But, say the critics, Iran is different. They have all those mad mullahs over there who don’t care about life on earth and simply want to destroy — fill in the blank — Israel, the United States, or Israel and the United States. Yet there is little evidence that the leaders of Iran are mad. Instead, they are cautiously conservative. Trita Parsi, the president of the National Iranian American Council and adjunct professor of international relations at the Johns Hopkins School of Advanced International Studies, in his book Treacherous Alliance: The Secret Dealings of Israel, Iran, and the U.S., states it as follows: “But whenever Iran’s ideological and strategic goals were at odds, Tehran’s strategic imperatives prevailed.” He notes that the Iranian government has had informal alliances with Israel against the major Arab nations in the Middle East. These alliances existed not only when the shah was Iran’s dictator but also for much of the time the mullahs ran Iran. Through the government of Switzerland, Iran’s government made an overture to the Bush administration in 2003, in which it asked the Bush administration to meet Iranian officials to discuss ending the sanctions and bringing Iran back into the community of nations in return for Iran’s forswearing any attempt to build nuclear weapons. According to Parsi, the Bush administration, at the behest of Vice President Cheney and Secretary of Defense Rumsfeld, rebuffed them. Moreover, the Bush administration verbally attacked Tim Guldimann, the Swiss ambassador to Iran, for being the bearer of good news. Interestingly, Parsi quotes none other than Efraim Halevi, the former head of the Mossad (Israel’s version of the CIA) saying of the Iranian government in 2006, “I don’t think they are irrational, I think they are very rational.”

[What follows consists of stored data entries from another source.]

## PtSbSe4 (space group C2/m)
r2SCAN+rVV10 results
volume-specific absorption cross-section σ_abs/V of a small sphere in H₂O (400–700 nm): 8.5 μm²/μm³
volume-specific absorption cross-section σ_abs/V of a small sphere in H₂O (700–1350 nm): 3.1 μm²/μm³

## Rh3CuAl4 (space group Pmmm)
r2SCAN results
volume-specific absorption cross-section σ_abs/V of a small sphere in H₂O (400–700 nm): 24 μm²/μm³
volume-specific absorption cross-section σ_abs/V of a small sphere in H₂O (700–1350 nm): 5.9 μm²/μm³

## Au2AlSn (space group P21/m)
r2SCAN results
volume-specific absorption cross-section σ_abs/V of a small sphere in H₂O (400–700 nm): 10 μm²/μm³
volume-specific absorption cross-section σ_abs/V of a small sphere in H₂O (700–1350 nm): 2.5 μm²/μm³

## Mo2Ir3Zn (space group P4/mmm)
r2SCAN results
volume-specific absorption cross-section σ_abs/V of a small sphere in H₂O (400–700 nm): 8.5 μm²/μm³
volume-specific absorption cross-section σ_abs/V of a small sphere in H₂O (700–1350 nm): 3.8 μm²/μm³

## Ca2YNi4Ga2 (space group C2/m)
r2SCAN results
volume-specific absorption cross-section σ_abs/V of a small sphere in H₂O (400–700 nm): 23 μm²/μm³
volume-specific absorption cross-section σ_abs/V of a small sphere in H₂O (700–1350 nm): 6.4 μm²/μm³

## La2Ir4CuSi3 (space group P-4m2)
r2SCAN results
volume-specific absorption cross-section σ_abs/V of a small sphere in H₂O (400–700 nm): 15 μm²/μm³
volume-specific absorption cross-section σ_abs/V of a small sphere in H₂O (700–1350 nm): 4.5 μm²/μm³

## SrZn2GaAl (space group Imm2)
r2SCAN results
volume-specific absorption cross-section σ_abs/V of a small sphere in H₂O (400–700 nm): 14 μm²/μm³
volume-specific absorption cross-section σ_abs/V of a small sphere in H₂O (700–1350 nm): 7.7 μm²/μm³

## LaPdPtGa (space group P-6m2)
r2SCAN results
volume-specific absorption cross-section σ_abs/V of a small sphere in H₂O (400–700 nm): 21 μm²/μm³
volume-specific absorption cross-section σ_abs/V of a small sphere in H₂O (700–1350 nm): 6.1 μm²/μm³

## Sc2Pt3AuSi4 (space group P-4m2)
r2SCAN results
volume-specific absorption cross-section σ_abs/V of a small sphere in H₂O (400–700 nm): 15 μm²/μm³
volume-specific absorption cross-section σ_abs/V of a small sphere in H₂O (700–1350 nm): 8.2 μm²/μm³

## TiNi5Ga2 (space group I4/mmm)
r2SCAN results
volume-specific absorption cross-section σ_abs/V of a small sphere in H₂O (400–700 nm): 11 μm²/μm³
volume-specific absorption cross-section σ_abs/V of a small sphere in H₂O (700–1350 nm): 3.3 μm²/μm³

## HfPd7P2 (space group I4/mmm)
r2SCAN results
volume-specific absorption cross-section σ_abs/V of a small sphere in H₂O (400–700 nm): 15 μm²/μm³
volume-specific absorption cross-section σ_abs/V of a small sphere in H₂O (700–1350 nm): 4.8 μm²/μm³

## BaMgAg2Au (space group Imm2)
r2SCAN results
volume-specific absorption cross-section σ_abs/V of a small sphere in H₂O (400–700 nm): 36 μm²/μm³
volume-specific absorption cross-section σ_abs/V of a small sphere in H₂O (700–1350 nm): 4.2 μm²/μm³

## SrAgAl (space group P21/c)
r2SCAN results
volume-specific absorption cross-section σ_abs/V of a small sphere in H₂O (400–700 nm): 29 μm²/μm³
volume-specific absorption cross-section σ_abs/V of a small sphere in H₂O (700–1350 nm): 4.6 μm²/μm³

## BaSrAs4 (space group Pm)
r2SCAN+rVV10 results
volume-specific absorption cross-section σ_abs/V of a small sphere in H₂O (400–700 nm): 9.1 μm²/μm³
volume-specific absorption cross-section σ_abs/V of a small sphere in H₂O (700–1350 nm): 3.5 μm²/μm³

## Ni4CdP3 (space group Imm2)
r2SCAN results
volume-specific absorption cross-section σ_abs/V of a small sphere in H₂O (400–700 nm): 16 μm²/μm³
volume-specific absorption cross-section σ_abs/V of a small sphere in H₂O (700–1350 nm): 4.7 μm²/μm³

## V4Ge2C (space group Pbam)
r2SCAN results
volume-specific absorption cross-section σ_abs/V of a small sphere in H₂O (400–700 nm): 14 μm²/μm³
volume-specific absorption cross-section σ_abs/V of a small sphere in H₂O (700–1350 nm): 4.3 μm²/μm³

## BaPdAs (space group I41md)
r2SCAN+rVV10 results
volume-specific absorption cross-section σ_abs/V of a small sphere in H₂O (400–700 nm): 21 μm²/μm³
volume-specific absorption cross-section σ_abs/V of a small sphere in H₂O (700–1350 nm): 11 μm²/μm³

## YPdPt2Ga2 (space group P-3m1)
r2SCAN results
volume-specific absorption cross-section σ_abs/V of a small sphere in H₂O (400–700 nm): 23 μm²/μm³
volume-specific absorption cross-section σ_abs/V of a small sphere in H₂O (700–1350 nm): 4.7 μm²/μm³

## Rb2AcTa2O7 (space group I4/mmm)
r2SCAN results
volume-specific absorption cross-section σ_abs/V of a small sphere in H₂O (400–700 nm): 2.3 μm²/μm³
volume-specific absorption cross-section σ_abs/V of a small sphere in H₂O (700–1350 nm): 21 μm²/μm³

## NbPd14Sb (space group P4/mmm)
r2SCAN results
volume-specific absorption cross-section σ_abs/V of a small sphere in H₂O (400–700 nm): 13 μm²/μm³
volume-specific absorption cross-section σ_abs/V of a small sphere in H₂O (700–1350 nm): 3.3 μm²/μm³

## ScZr4As5 (space group Immm)
r2SCAN results
volume-specific absorption cross-section σ_abs/V of a small sphere in H₂O (400–700 nm): 15 μm²/μm³
volume-specific absorption cross-section σ_abs/V of a small sphere in H₂O (700–1350 nm): 12 μm²/μm³

## GaSnSe2 (space group I4/mcm)
r2SCAN+rVV10 results
volume-specific absorption cross-section σ_abs/V of a small sphere in H₂O (400–700 nm): 12 μm²/μm³
volume-specific absorption cross-section σ_abs/V of a small sphere in H₂O (700–1350 nm): 8.3 μm²/μm³

## Y2Rh2Ge (space group C2/c)
r2SCAN results
volume-specific absorption cross-section σ_abs/V of a small sphere in H₂O (400–700 nm): 16 μm²/μm³
volume-specific absorption cross-section σ_abs/V of a small sphere in H₂O (700–1350 nm): 5.1 μm²/μm³

## TiW3B4 (space group Pmm2)
r2SCAN results
volume-specific absorption cross-section σ_abs/V of a small sphere in H₂O (400–700 nm): 14 μm²/μm³
volume-specific absorption cross-section σ_abs/V of a small sphere in H₂O (700–1350 nm): 4.6 μm²/μm³

## BaYb2Sb2 (space group P-3m1)
r2SCAN+rVV10 results
volume-specific absorption cross-section σ_abs/V of a small sphere in H₂O (400–700 nm): 6.5 μm²/μm³
volume-specific absorption cross-section σ_abs/V of a small sphere in H₂O (700–1350 nm): 3.2 μm²/μm³

## Mg3Pd2Cu (space group Cmmm)
r2SCAN results
volume-specific absorption cross-section σ_abs/V of a small sphere in H₂O (400–700 nm): 28 μm²/μm³
volume-specific absorption cross-section σ_abs/V of a small sphere in H₂O (700–1350 nm): 1.4 μm²/μm³

## Ca2Pd3P (space group R-3m)
r2SCAN results
volume-specific absorption cross-section σ_abs/V of a small sphere in H₂O (400–700 nm): 27 μm²/μm³
volume-specific absorption cross-section σ_abs/V of a small sphere in H₂O (700–1350 nm): 6.1 μm²/μm³

## Mn4Ir2GaSi (space group P-4m2)
r2SCAN results
volume-specific absorption cross-section σ_abs/V of a small sphere in H₂O (400–700 nm): 9.9 μm²/μm³
volume-specific absorption cross-section σ_abs/V of a small sphere in H₂O (700–1350 nm): 3.6 μm²/μm³

## MgNi2Ga2 (space group P4/mbm)
r2SCAN results
volume-specific absorption cross-section σ_abs/V of a small sphere in H₂O (400–700 nm): 17 μm²/μm³
volume-specific absorption cross-section σ_abs/V of a small sphere in H₂O (700–1350 nm): 5.3 μm²/μm³

## BaSr4Mg (space group P4/mmm)
r2SCAN results
volume-specific absorption cross-section σ_abs/V of a small sphere in H₂O (400–700 nm): 52 μm²/μm³
volume-specific absorption cross-section σ_abs/V of a small sphere in H₂O (700–1350 nm): 8.8 μm²/μm³

## Nd5Sb3 (space group P63/mcm)
r2SCAN+rVV10 results
volume-specific absorption cross-section σ_abs/V of a small sphere in H₂O (400–700 nm): 14 μm²/μm³
volume-specific absorption cross-section σ_abs/V of a small sphere in H₂O (700–1350 nm): 7.4 μm²/μm³

## La2NiPd3Al4 (space group P-4m2)
r2SCAN results
volume-specific absorption cross-section σ_abs/V of a small sphere in H₂O (400–700 nm): 28 μm²/μm³
volume-specific absorption cross-section σ_abs/V of a small sphere in H₂O (700–1350 nm): 5.2 μm²/μm³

This is from my recent article, “Is Iran a Threat?” In it, I also get into why I think the sanctions are a bad idea.
READER COMMENTS
PrometheeFeu
Feb 7 2012 at 10:27am
Fundamentally, I think the realist school of thought is mostly descriptive and predictive: Countries have interests and they pursue those interests at the expense of national identity, morals and ideology if need be.
Jeremy N
Feb 7 2012 at 10:27am
I’m sorry, but I can’t believe the story about Iran making overtures. If it’s true, there must be much more to the story. It’s pretty much saying that Bush, Cheney, and Rumsfeld are more ideologically driven than Iran.
fundamentalist
Feb 7 2012 at 11:07am
There is no need to worry about the US attacking Iran. It won’t happen. The US is preparing to deal with a nuclear Iran. Regardless of what the US thinks, almost all Israelis consider a nuclear Iran to be a major threat. Iran has promised to destroy Israel the first chance it gets and Iran finances Hezballah and Hamas. The Iranian dictator, Khamenei, has made it clear that if the US nuked Iran and killed everyone in it he would still attack Israel because other Muslims could repopulate Iran.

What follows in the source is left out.